03 Oct 2009 - 01 Jan 2010

MASTER DRAWINGS

3. October 2009 - 1. January 2010
Kunstmuseum Basel

Curators: Anita Haldemann & Christian Müller

With its approximately 60,000 drawings and 250,000 prints, the Kupferstichkabinett (Department of Prints and Drawings) of the Kunstmuseum Basel is among the world’s most important and oldest collections of its kind. Although German and Swiss art of the 15th and 16th centuries (Holbein family, Albrecht Dürer, Albrecht and Erhard Altdorfer, Hans Leu, Urs Graf, Niklaus Manuel Deutsch, etc.) form a major focus of the collection, holdings of 17th- to 21st-century works range far past the region, to include Italian, French, Belgian and Netherlandish art, and – thanks to the collection of 20th- and 21st-century American drawings and prints – past the boundaries of Europe as well. Basel’s Kupferstichkabinett is characterised by its concentration on assembling groups of drawings. Its curators have never been interested in acquiring individual works by as many artists as possible: they have striven to bring in whole groups of works.

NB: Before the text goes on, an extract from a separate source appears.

another may be more stable. That test can rest on a trace of adatoms, whose chemical potential is numerically unsure by 0.3 eV or more, and which may be far too few for that solid to grow. All four functionals put every checked deposition from a halide, a carbonyl or RuO4 too far uphill, by about half of its enthalpy's mean size, so a lack of growth, or etching, may be false even where they agree.", "doubt": "The precursor's carbon has no sink in the model's main runs, so any that stays shuts the face, and limits the growth by assumption. A lack of deposition by the precursor alone, or a window's upper end, is therefore no sign that it's stable. In the other limit, if its carbon can also become graphite with no barrier, which may be too easy, the precursor alone first goes on depositing at 250 °C in rev-vdW-DF2. Only bare C atoms and chains become graphite, so any other fragments can jam the face, and delay that by over 100 K.", "rev-vdW-DF2": {"outcomes": {"50 to 125 °C": "no growth of Mo, with solid C favoured", "150 to 400 °C": "no growth of Mo, with solid MoC favoured", "425 to 500 °C": "no growth of Mo, with solid C favoured", "525 to 600 °C": "no growth of Mo, with solid MoC favoured", "625 to 650 °C": "self-limited growth, with solid MoC favoured"}, "°C": [100, 150, 200, 250, 300, 350, 400], "Mo in a cycle": [0, 0.011, 0, 0, 0.011, 0.016, 0.022], "Mo from the precursor alone, with no sink for its carbon": [0, 0, 0.027, 0, 0, 0, 0], "Mo from the precursor alone, if its residues can form solids, and its carbon graphite, with no barrier": [0, 0, 0.021, 0.61, 7.6, 110, 1100], "still_changing_in_the_last_cycle": "125 to 175 and 375 to 400 °C", "C left in broken ligands by its first dose": [0, 0.014, 0.25, 3.3, 14, 14, 13], "at_400_°C_where_the_cycles_give_no_growth": {"left_on_each_nm2": {"C2*": 6.5, "C*": 0.86, "O*": 0.25}, "most_limiting_step": "CH2CH* + H* → C2H4*, in the dose and purge of H2. Its barrier on the bare face is 0.91 eV. Made ten times faster both ways, it raises the growth a few cycles later from 0.022 to 0.17, the most of 27 tried that pile up no residue. Over the last 20 of 200 more cycles the mean growth is 0.17 with that haste, and 0.02 without."}}, "r²SCAN+rVV10": {"outcomes": {"50 to 125 °C": "no growth of Mo, with solid C favoured", "150 to 650 °C": "no growth of Mo, with solid MoC favoured"}, "°C": [100, 150, 200, 250, 300, 350, 400], "Mo in a cycle": [0, 0.0066, 0, 0, 0.029, 0.052, 0.057], "Mo from the precursor alone, with no sink for its carbon": [0, 0, 0.0055, 0.027, 0, 0, 0], "Mo from the precursor alone, if its residues can form solids, and its carbon graphite, with no barrier": [0, 0, 0.0053, 0.14, 2.7, 35, 450], "still_changing_in_the_last_cycle": "150 to 175 and 425 to 475 °C", "C left in broken ligands by its first dose": [0, 0, 0.047, 0.86, 11, 14, 13], "at_400_°C_where_the_cycles_give_no_growth": {"left_on_each_nm2": {"C2*": 6.2, "O*": 1.1, "C*": 0.61}, "most_limiting_step": "CH2CH* + H* → C2H4*, in the dose and purge of H2. Its barrier on the bare face is 0.99 eV. Made ten times faster both ways, it raises the growth a few cycles later from 0.057 to 0.32, the most of 26 tried that pile up no residue. Over the last 20 of 200 more cycles the mean growth is 0.33 with that haste, and 0.057 without."}}, "optB88-vdW": {"outcomes": {"50 to 125 °C": "no growth of Mo, with solid C favoured", "150 to 200 °C": "no growth of Mo, with solid MoC favoured", "225 °C": "no growth of Mo, with solid C favoured", "250 °C": "no growth of Mo, with solid MoC favoured", "275 to 525 °C": "no growth of Mo, with solid C favoured", "550 to 625 °C": "self-limited growth, with solid C favoured", "650 °C": "self-limited growth, with solid MoC favoured"}, "°C": [100, 150, 200, 250, 300, 350, 400], "Mo in a cycle": [0, 0, 0, 0, 0, 0.0055, 0.0077], "Mo from the precursor alone, with no sink for its carbon": [0, 0, 0.0069, 0, 0, 0, 0], "Mo from the precursor alone, if its residues can form solids, and its carbon graphite, with no barrier": [0, 0, 0.14, 3.7, 35, 110, 620], "still_changing_in_the_last_cycle": "125 to 150 and 350 to 400 °C", "C left in broken ligands by its first dose": [0, 0.023, 0.58, 13, 14, 14, 13], "at_400_°C_where_the_cycles_give_no_growth": {"left_on_each_nm2": {"C2*": 6.6, "C*": 1.0, "O*": 0.062}, "most_limiting_step": "CH2CH* + H* → C2H4*, in the dose and purge of H2. Its barrier on the bare face is 0.92 eV. Made ten times faster both ways, it raises the growth a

And it is this approach that has given the collection its unique profile. Again and again the tradition established by Basilius Amerbach (1533–1591) has been invoked: a very early collector, Amerbach united large sets of drawings by artists of the Upper Rhine region in his collection (the City of Basel purchased the collection, the so-called Amerbach- Kabinett, in 1661, laying the foundation for the museums of Basel). The 100 drawings featured in the exhibition are among the Kupferstichkabinett’s most eminent masterpieces. The catalogue will include a commented illustration of each work. The introduction will tell the story of the Kupferstichkabinett, from its beginnings in the Amerbach-Kabinett through its various stops in the “Zur Mücke” House and Museum an der Augustinergasse and on to its present home in the Kunstmuseum Basel.